* _Task details_: From the first line of the data below, repeat each line exactly until you reach the line with "Simulation summary"; include that line too.

* _Materials provided_:
Computed values

PBE predicts that ZrBH (R-3m) has an incompressibility of 184 GPa. r2SCAN predicts that CeYCo6B4 (P6/mmm) has an incompressibility of 212 GPa. r2SCAN predicts that Pt2NaK3C4 (P63mc, hexagonal) has an incompressibility of 46 GPa. r2SCAN gives YGdB8 (Cmmm, orthorhombic) an incompressibility of 182 GPa. r2SCAN predicts that PtLaBH (P4/nmm, tetragonal) has an incompressibility of 116 GPa. r²SCAN+rVV10 predicts that sodium oxalate (Na2C2O4) (P21/c, monoclinic) has an incompressibility of 47 GPa. r²SCAN+rVV10 gives RbMnTe2 (I-4m2) an incompressibility of 25 GPa. PBE predicts that Ti7O6N3 (P-6, hexagonal) (spin-unpolarized) has an incompressibility of 223 GPa. r²SCAN+U gives Mg2MnO4 (Cmmm) an incompressibility of 134 GPa. PBE predicts that WReB4 (P-6m2) has an incompressibility of 324 GPa. PBE predicts that vanadium(III) oxyfluoride (VOF) (P213, cubic) has an incompressibility of 173 GPa. r2SCAN gives NbScB3 (Cmcm, orthorhombic) an incompressibility of 230 GPa. r2SCAN predicts that AuBiNa2O4 (P-1, triclinic) has an incompressibility of 41 GPa. r2SCAN predicts that TcTi4Si2B (Ima2, orthorhombic) has an incompressibility of 183 GPa. r2SCAN predicts that RhRuScSb (F-43m, cubic) has an incompressibility of 180 GPa. r²SCAN+rVV10 predicts that PbTl2Te2 (R-3m, rhombohedral) has an incompressibility of 29 GPa.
Task: estimate the r²SCAN+D3(BJ) result for substitutional Br on the S site in ordered SnS0.5Se1.5 (space group P2/m, monoclinic) (site fraction 1/4).
Answer: lattice parameter a 6.591 angstrom, b 3.815 angstrom, cell length c 12.40 angstrom, average distance from the impurity site to the 3 nearest atoms 2.901 angstrom and change in average atomic volume 1.805 %

Q: What does PBE give for Ge7Si5 (space group P3m1, trigonal)?
A: The lattice parameter a is 3.986 angstrom and the cell length c is 19.51 angstrom.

Simulation summary

Task: estimate the rev-vdW-DF2 result for 1T-TaTe2 [P-3m1].
Answer: mean atomic volume 27 Å^3/atom
Measurements on TaTe2 (C2/m) find a volume of 26.32 Å³/atom (diffraction).

Q: What does r²SCAN give for BaSrCo4P8 [P4/mmm] (biaxially strained by +3% in the (001) plane)?
A: The average DOS within approximately ±0.4 eV of the Fermi level is 0.518 states/eV per atom and the average in-plane stress (tensile positive) is 6.005 GPa.

Task: estimate the PET-OMAD-S+D3(BJ) (machine-learned potential) result for Li2HgGeTe2S2 [C2].
Answer: E_form -0.6 eV atom⁻¹

Q: What does rev-vdW-DF2 give for NbWMoTe6 [P3m1]?
A: The mean atomic volume is 27 Å^3/atom.

Q: What does HSE12s give for Au3Cu [Imm2]?
A: The average DOS within approximately ±0.2 eV of the Fermi level is 0.242 states/eV per atom and the avg. Fermi velocity v_F is 11.99 10⁵ m/s.

Task: estimate the LDA result for Te [R-3] (remark: doubtful: it relaxed to a cell whose proportions differ from the given one's by over 8%).
Answer: mean atomic volume 32 Å^3/atom
Experimentally, Te (P3221) has a volume of 33.77 Å³/atom (diffraction).

Task: estimate the HSE06 result for Y3GaO [Pm-3m] (remark: doubtful: it includes the strain energy of another functional's geometry).
Answer: E_form -1.5 eV atom⁻¹

Task: estimate the LDA result for ordered SnS0.5Se0.5 [R3m].
Answer: mean atomic volume 25 Å^3/atom

Task: estimate the LDA result for Mg2Ir3Ga [R-3m] (on the lattice of Mg2Co3Ga).
Answer: average DOS within approximately ±0.2 eV of the Fermi level 1.043 states/eV per atom

Q: What does PBEsol give for FeGaO3 [P63/mmc] (udud magnetic order)?
A: The magnetic moment is 0.0 μ_B/atom.
In experiments on FeGaO3 (orthorhombic Pc2_1n, Pna21), the saturation moment per atom is 0.09 μB (ceramic, 5 K, vibrating sample magnetometry).

Q: What does PET-MAD-S 1.6 (machine-learned potential) give for HfMoN2 [P-6m2] (-2.25% biaxial strain in the (10-10) plane, other dimensions held)?
A: The energy difference ΔE with respect to the unstrained lattice is 24.67 meV atom⁻¹ and the average in-plane stress (tensile positive) is -16.88 GPa.

Task: estimate the MACE-MPA-0 (machine-learned potential) result for Ti2Cd [P63/mmc].
Answer: bulk modulus K 107 GPa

gallium(III) phosphide [R-3m] was studied in GW (G0W0 from PBE), where its theoretical bandgap energy equals 1.28 eV. In the lab, GaP (zincblende, F-43m) shows a band gap of 2.25 eV (indirect). Within DFT (LDA), NaScF4 [R-3m] is found to have a theoretical bandgap energy of 6.06 eV. lithium calcium orthosilicate [I-42m] (at 10 GPa) was studied in HSE06@PBE, where its theoretical bandgap energy equals 7.89 eV. In4TeSe2S [P3m1] was studied in HSE06@PBE, where its theoretical bandgap energy equals 0.74 eV. ZrHf2S6 [R-3] (+2.25% biaxial strain in the (0001) plane, other dimensions held) was studied in PBE0@PBE, where its theoretical bandgap energy equals 2.60 eV. Within PW91, platinum diarsenide [Pa-3] is found to have a theoretical bandgap energy of 0.21 eV. In the lab, PtAs2 (Pa-3) shows a band gap of 0.55 eV. SnZr2HfS8 [C2/m] (on the lattice of HfTi2SnS8) was studied in hybrid DFT (HSE06), where its theoretical bandgap energy equals 0.19 eV. A freestanding sheet of germanium monoselenide (-1% biaxial strain in its plane) was studied in DFT (PBEsol), where its theoretical bandgap energy equals 0.71 eV. Within WC, AlB2-type holmium diboride (+2% biaxial strain in the (0001) plane) is found to have a theoretical bandgap energy of 0.00 eV. rhenium ditelluride [Pnma] was studied in DFT (LDA), where its theoretical bandgap energy equals 0.00 eV. MgH4O2Cl2 [C2/m] was studied in WC, where its theoretical bandgap energy equals 5.41 eV. Within HSE06@PBE, MgSiP2 [Pna21] is found to have a theoretical bandgap energy of 2.56 eV. Measurements on MgSiP2 (chalcopyrite, I-42d) find a band gap of 2.03 eV. Si3As4 [P-43m] (on the lattice of Ge3As4) was studied in PBE0, where its theoretical bandgap energy equals 1.87 eV. arsenolite (diarsenic trioxide) was studied in HSE06@PBE, where its theoretical bandgap energy equals 5.36 eV. Experiment gives it a band gap of 4.0 eV (senarmontite type). ordered Zr0.25Ti0.75O2 [C2/m] (at 3 GPa) was studied in r2SCANh, where its theoretical bandgap energy equals 3.24 eV. In2Ga3As5 [R3m] (on the lattice of In2Ga3Sb5) was studied in DFT (r2SCAN), where its theoretical bandgap energy equals 0.00 eV. Experimentally, Ga0.6In0.4As (alloy, F-43m) has a band gap of 0.9 eV (polycrystal, direct, n-type, extrapolated to 0 K, optical absorption).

Computed values

r2SCAN predicts that intermetallic Mg₂ZrIr (F4̄3m) has a volume per atom of 17.8 Å3/atom.
r2SCAN predicts that Na2CrTiSe4 (P2/m) has a volume per atom of 21.2 Å3/atom.
r2SCAN+rVV10 gives I1 Ra2 Sb1 (R3̄m) a volume per atom of 49.2 Å3/atom.
r2SCAN+rVV10 gives Fr2YInBr6 (Fm-3m) a volume per atom of 40.4 Å3/atom.
r2SCAN gives barium platinum gold phosphide (Ba₆PtAu₂P) (R3) a volume per atom of 42.4 Å3/atom.
r2SCAN+rVV10 predicts that titanium tin sulfide (TiSnS₂) (P3m1) has a volume per atom of 20.6 Å3/atom.
r2SCAN predicts that Sc6Cu16Al7 (Fm-3m) has a volume per atom of 14.5 Å3/atom.
r2SCAN gives Ge1 Si1 Zr1 (Cmcm) a volume per atom of 17.5 Å3/atom.
r2SCAN predicts that W2Co3P (P63/mmc) has a volume per atom of 11.6 Å3/atom.
r2SCAN gives intermetallic Mg₅Pd₃ (I4/mcm) a volume per atom of 17.6 Å3/atom.
r2SCAN gives bismuth scandium aluminum oxide (Bi₂ScAlO₆) (P2₁/c) a volume per atom of 11.9 Å3/atom.
r2SCAN+rVV10 gives potassium manganese protactinium selenide (K₃Mn₂PaSe₆) (C2/m) a volume per atom of 26.5 Å3/atom.
r2SCAN predicts that intermetallic Ca₄IrSn (C2/c) has a volume per atom of 29.7 Å3/atom.
r2SCAN gives intermetallic Cu₂Zn₂Ga (C2/m) a volume per atom of 13.1 Å3/atom.
r2SCAN+rVV10 predicts that Cl1 Ga1 P1 (R3̄m) has a volume per atom of 23.6 Å3/atom.
r2SCAN predicts that Sc3Zr5 (Pmm2) has a volume per atom of 23.9 Å3/atom.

DFT-HSE06 gives Au2Hg2Sc2TeS5 (P1) a computed direct band gap of 2.554 eV.
DFT-HSE06 predicts that Y2C3N6 (C2/m) has a computed direct band gap of 3.779 eV.
DFT-r2SCAN gives intermetallic Mo2Ru (I4/mmm) (constrained to the Ta2Ru lattice) a density of states N(E) averaged over approximately E_F ± 0.2 eV of 1.223 states/eV per atom, a mean carrier speed at the Fermi energy of 4.042 10⁵ m/s, a direction-averaged Drude plasma frequency of 6.504 eV, an unscreened plasma energy in the basal plane of 6.820 eV, an ω_p ∥ c of 5.819 eV and a ρ_0λ averaged over transport directions of 5.636 10⁻¹⁶ Ω m².
SCAN predicts that magnesium orthogermanate (Fd-3m) has a ΔH_f of -2.6 eV per atom.
MACE-MPA-0 (machine-learned potential) predicts that CsRbCaClI3 (Imm2) (remark: doubtful: the cell and its end members may not have kept one structure) has a ΔH_mix relative to Cs2CaClI3 (Immm) and Rb2CaClI3 (Immm) of 1.032 meV per atom.
r2SCAN+SOC predicts that intermetallic PdAuZn (Cm) has a mean atomic volume of 15 Å³ per atom.
PET-OMat-S (machine-learned potential) predicts that Li2BeSi (F-43m) has a ΔH_f of -0.2 eV per atom.
r2SCAN+D3(BJ) gives the zirconium gold bromide ZrAuBr6 (P-1) a mean atomic volume of 30 Å³ per atom.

* _Solution to this exercise_:
Computed values

PBE predicts that ZrBH (R-3m) has an incompressibility of 184 GPa. r2SCAN predicts that CeYCo6B4 (P6/mmm) has an incompressibility of 212 GPa. r2SCAN predicts that Pt2NaK3C4 (P63mc, hexagonal) has an incompressibility of 46 GPa. r2SCAN gives YGdB8 (Cmmm, orthorhombic) an incompressibility of 182 GPa. r2SCAN predicts that PtLaBH (P4/nmm, tetragonal) has an incompressibility of 116 GPa. r²SCAN+rVV10 predicts that sodium oxalate (Na2C2O4) (P21/c, monoclinic) has an incompressibility of 47 GPa. r²SCAN+rVV10 gives RbMnTe2 (I-4m2) an incompressibility of 25 GPa. PBE predicts that Ti7O6N3 (P-6, hexagonal) (spin-unpolarized) has an incompressibility of 223 GPa. r²SCAN+U gives Mg2MnO4 (Cmmm) an incompressibility of 134 GPa. PBE predicts that WReB4 (P-6m2) has an incompressibility of 324 GPa. PBE predicts that vanadium(III) oxyfluoride (VOF) (P213, cubic) has an incompressibility of 173 GPa. r2SCAN gives NbScB3 (Cmcm, orthorhombic) an incompressibility of 230 GPa. r2SCAN predicts that AuBiNa2O4 (P-1, triclinic) has an incompressibility of 41 GPa. r2SCAN predicts that TcTi4Si2B (Ima2, orthorhombic) has an incompressibility of 183 GPa. r2SCAN predicts that RhRuScSb (F-43m, cubic) has an incompressibility of 180 GPa. r²SCAN+rVV10 predicts that PbTl2Te2 (R-3m, rhombohedral) has an incompressibility of 29 GPa.
Task: estimate the r²SCAN+D3(BJ) result for substitutional Br on the S site in ordered SnS0.5Se1.5 (space group P2/m, monoclinic) (site fraction 1/4).
Answer: lattice parameter a 6.591 angstrom, b 3.815 angstrom, cell length c 12.40 angstrom, average distance from the impurity site to the 3 nearest atoms 2.901 angstrom and change in average atomic volume 1.805 %

Q: What does PBE give for Ge7Si5 (space group P3m1, trigonal)?
A: The lattice parameter a is 3.986 angstrom and the cell length c is 19.51 angstrom.

Simulation summary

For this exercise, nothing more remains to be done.